What will the Fed do next time?

Powell’s comments hinted at the worst-case scenario of so-called “stagflation,” when inflation surges but unemployment also increases. Powell acknowledged that would put the Fed’s dual-mandate “in tension” as the central bank hikes interest rates to fight higher prices but lowers them to stimulate economic activity. 

“We continue to believe the Fed will prioritize protecting the labor market later this year, if and when the hard data turns,” Mike Sanders, head of fixed income at Madison Investments, wrote in a note Wednesday morning.

Going into Wednesday’s meeting, traders had priced in a 99% chance of the Fed keeping rates unchanged, according to the CME Group’s FedWatch tool. Fed-funds futures have put a roughly 70% probability on the central bank doing the same thing in June and are pricing in two to four cuts by the end of the year. 

“The tariff situation is extremely fluid and unpredictable,” Brigati wrote, “therefore it would be irresponsible for the Fed to attempt to be responsive to tariffs when the situation can change drastically and their actions could lack the intended impacts or even worse compound a detrimental effect.” 

Powell has also noted this type of trade policy lacks modern precedent.
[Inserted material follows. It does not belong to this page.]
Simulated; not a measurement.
{"material": "amorphous Al₀.₆Zr₀.₄O₁.₇ on GaN", "family": "amorphous insulators on GaN and silicon carbide", "design": {"channel": "GaN", "host": "Al", "guest": "Zr", "share": 0.4, "nitrogen": 0}, "what": "one periodic stack of amorphous Al₀.₆Zr₀.₄O₁.₇ and GaN(0001), with two interfaces", "formula": "Al26Ga120Zr17H18N120O82", "method": "Quenched from the melt with the learned potential PET-MAD, and partly relaxed in r²SCAN with the channel's inner planes held. The barriers use this stack's line-up, HSE06 edges for the channel, and dielectric-dependent PBE0 edges for the vibrating glass. The channel is two mirrored halves, whose backs are capped with hydrogen and face each other across a gap.", "check_against_measurements": {"summary": "Barriers for holes were compared with 18 photoemission values from three groups, mostly of simple oxides on GaN. A change of insulator within one group's values was 0.63 eV off, against 1.03 eV for predicting no change, but among the metal oxides alone it was hardly better than predicting no change. Barriers for electrons failed the same check (1.6 eV off, no better than no change), and oxynitrides, the interface's own dipole and the other properties are unchecked.", "properties": {"barrier for holes": {"bar": "missed, with an error in a change of 0.63 eV, where 0.5 was allowed and predicting no change gives 1.03", "least_change_taken_as_resolved": "0.65 eV"}}, "failed": {"barrier for electrons": "an error in a change of 1.63 eV, against a bar of 0.50 and 1.60 for predicting no change"}}, "known_limit": "Against 12 measured cases on GaN and SiC, ten of this method's conduction edges were within about 0.8 eV, as often high as low. MgO's was about 3 eV too low, and that of an oxide of Al and Ti 1.5 eV too high. So a change in the barrier for electrons between insulators was no better than predicting none.", "caveats": ["By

The overall effective tariff rate in the U.S. is now 28%, its highest level since 1901, according to the Yale Budget Lab. 

The Trump administration has sent mixed messages about the prospect of trade deals in recent weeks, but Treasury Secretary Scott Bessent and U.S. Trade Representative Jamieson Greer will meet with Chinese counterparts this week. It’s an initial step to potentially de-escalate tensions after the U.S. slapped a 145% tariff on most goods from China, prompting Beijing to retaliate with a 125% tax on U.S. imports.

Powell and the Fed have repeatedly been criticized by Trump, who has been adamant about wanting to lower borrowing costs for Americans. However, the president has recently backed off threats to fire the Fed chair, which spooked investors amid fears the central bank’s treasured independence could be under threat.